Indonesian lawmaker Utama said the US-Israel war on Iran meant that pirates could be taking advantage of the movement of naval assets from the Horn of Africa to the flashpoint Strait of Hormuz.

“We are seeing gaps in the global maritime security system when international focus becomes fragmented,” he told reporters. “This situation is being exploited by pirate groups that have long operated through organised patterns and networks.”

Powerless in Puntland

Yohanes Sulaiman, an associate professor in international relations at Jenderal Achmad Yani University in Cimahi, said anchoring the vessel near Puntland complicated the process of getting the Indonesian sailors back.

“In general, if things happen to workers, the Indonesian government will lobby the other country’s government. In this case though, the Somalian government cannot do anything. They don’t have the power,” he said.

The Al-Shabaab Islamist group controls a huge swathe of territory while Somaliland, a state in Somalia, has already declared independence completely outside the control of the Mogadishu government.

“Puntland, while still in Somalia, is literally doing its own thing, and Somali pirates are in areas outside the government’s control.”

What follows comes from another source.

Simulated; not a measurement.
{"formula": "VS2", "space_group": "P-3m1", "property": "Bader charges", "method": {"name": "r²SCAN+rVV10, with Bader's analysis of the density", "program": "our DFT code", "known_error": "In our tests on over 100 crystals, our DFT code's and VASP's mean charges of an element differed by 0.01 e in the median, and by about 0.3 e at most, in perchlorates, where our DFT code's match a calculation with all the electrons."}, "notes": ["A Bader charge is not an oxidation state: in a salt it's usually smaller, and in an alloy it also counts how the atoms share the space.", "Our own script averages the atoms' charges, and gives any maximum of the density on a bond between two like atoms of a non-metal or metalloid to those atoms.", "Electrons between the atoms, as in an electride, count as an atom's unless the density has a maximum there.", "The remaining notes are on the crystal's structure and ground state.", "A real form can lie above another if it is made at high pressure or temperature. DFT can also misrank two forms, as r²SCAN puts rutile above anatase, and hcp Co above bcc.", "r²SCAN+rVV10 can give a metal moments that are too large, or that the real one lacks, and can choose the wrong order."], "caution": "The crystal's structure or ground state is in some doubt; see the notes after the results.", "structure": {"cell": {"a": 3.257, "c": 5.746}, "sites": [["V", "1a", 0, 0, 0], ["S", "2d", "1/3", "2/3", 0.2472]], "relaxed_in": "r²SCAN+rVV10", "starting_structure": "a calculated one from the Materials Project"}, "values": {"mean_charges_e": {"V": 1.58, "S": -0.79}, "mean_basin_volumes_Å3": {"V": 8.6, "S": 22.1}}, "ground_state": {"method": "r²SCAN+rVV10", "program": "our DFT code", "energy_above_hull_meV_per_atom": 27, "magnetic_order": "ferromagnetic", "kind_of_order_is_decided_in_this_method": false}, "notes_on_the_results": {"notes": ["The remaining notes are on the crystal's structure and ground state.", "Another structure of this formula, one from the Materials Project in space group P6_3/mmc, lies 13 meV per atom below the crystal.", "The magnetic order is undecided, since the lowest states are too close to rank with confidence.", "The V ions lie on a symmetry axis and, by a rough count from the net moment, may have their d level partly filled, and no run started from a Jahn–Teller distortion that alternates from ion to ion. So r²SCAN+rVV10 could have missed a gap that needs such a distortion, or an order of the orbitals or charges.", "The ground state's bands, in r²SCAN+rVV10, touch or overlap only slightly, and that functional can close a real gap."]}, "run_times": {"this_property": ["Our DFT code, r²SCAN+rVV10 single point with Bader charges (3 atoms, 4,800 k-points, spin-polarised): 9 s on 16 vCPUs (AMD EPYC)."]}}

As authorities pick through the daunting task of negotiating the release of the ship and its crew, the captain’s wife Shanaya says she hopes the Indonesian crew will be treated well as they are Muslim.

“My husband told me that when they came aboard, he said ‘Don’t shoot, I’m Muslim’. I am very hopeful that they won’t hurt him because they are also Muslim,” she said.

But as the days stretch on, the anxiety is deepening.

“He is such a good father and husband, very responsible and always thinking about me and the children. He was always asking about our health when he called and about his parents.”

Samadikun had been at sea for years, but only joined his new company, the Wharf Chartering Company, in January this year. It was his first role captaining a ship and he had twice carried fuel through Somali waters using different sea routes.

However, Shanaya said that, to her knowledge, military vessels had previously escorted her husband’s boat along the sea route close to Somalia to ensure the safety of the cargo and the crew.

She was unsure why, on their last journey, they had apparently not received an escort. The responsibility for securing the crew’s release lay with the vessel operator, she said.

“They didn’t get them a proper escort and they should have known how dangerous it was,” she said. “I hope the Indonesian government will help the company negotiate their release. So far the response from the government has been good.”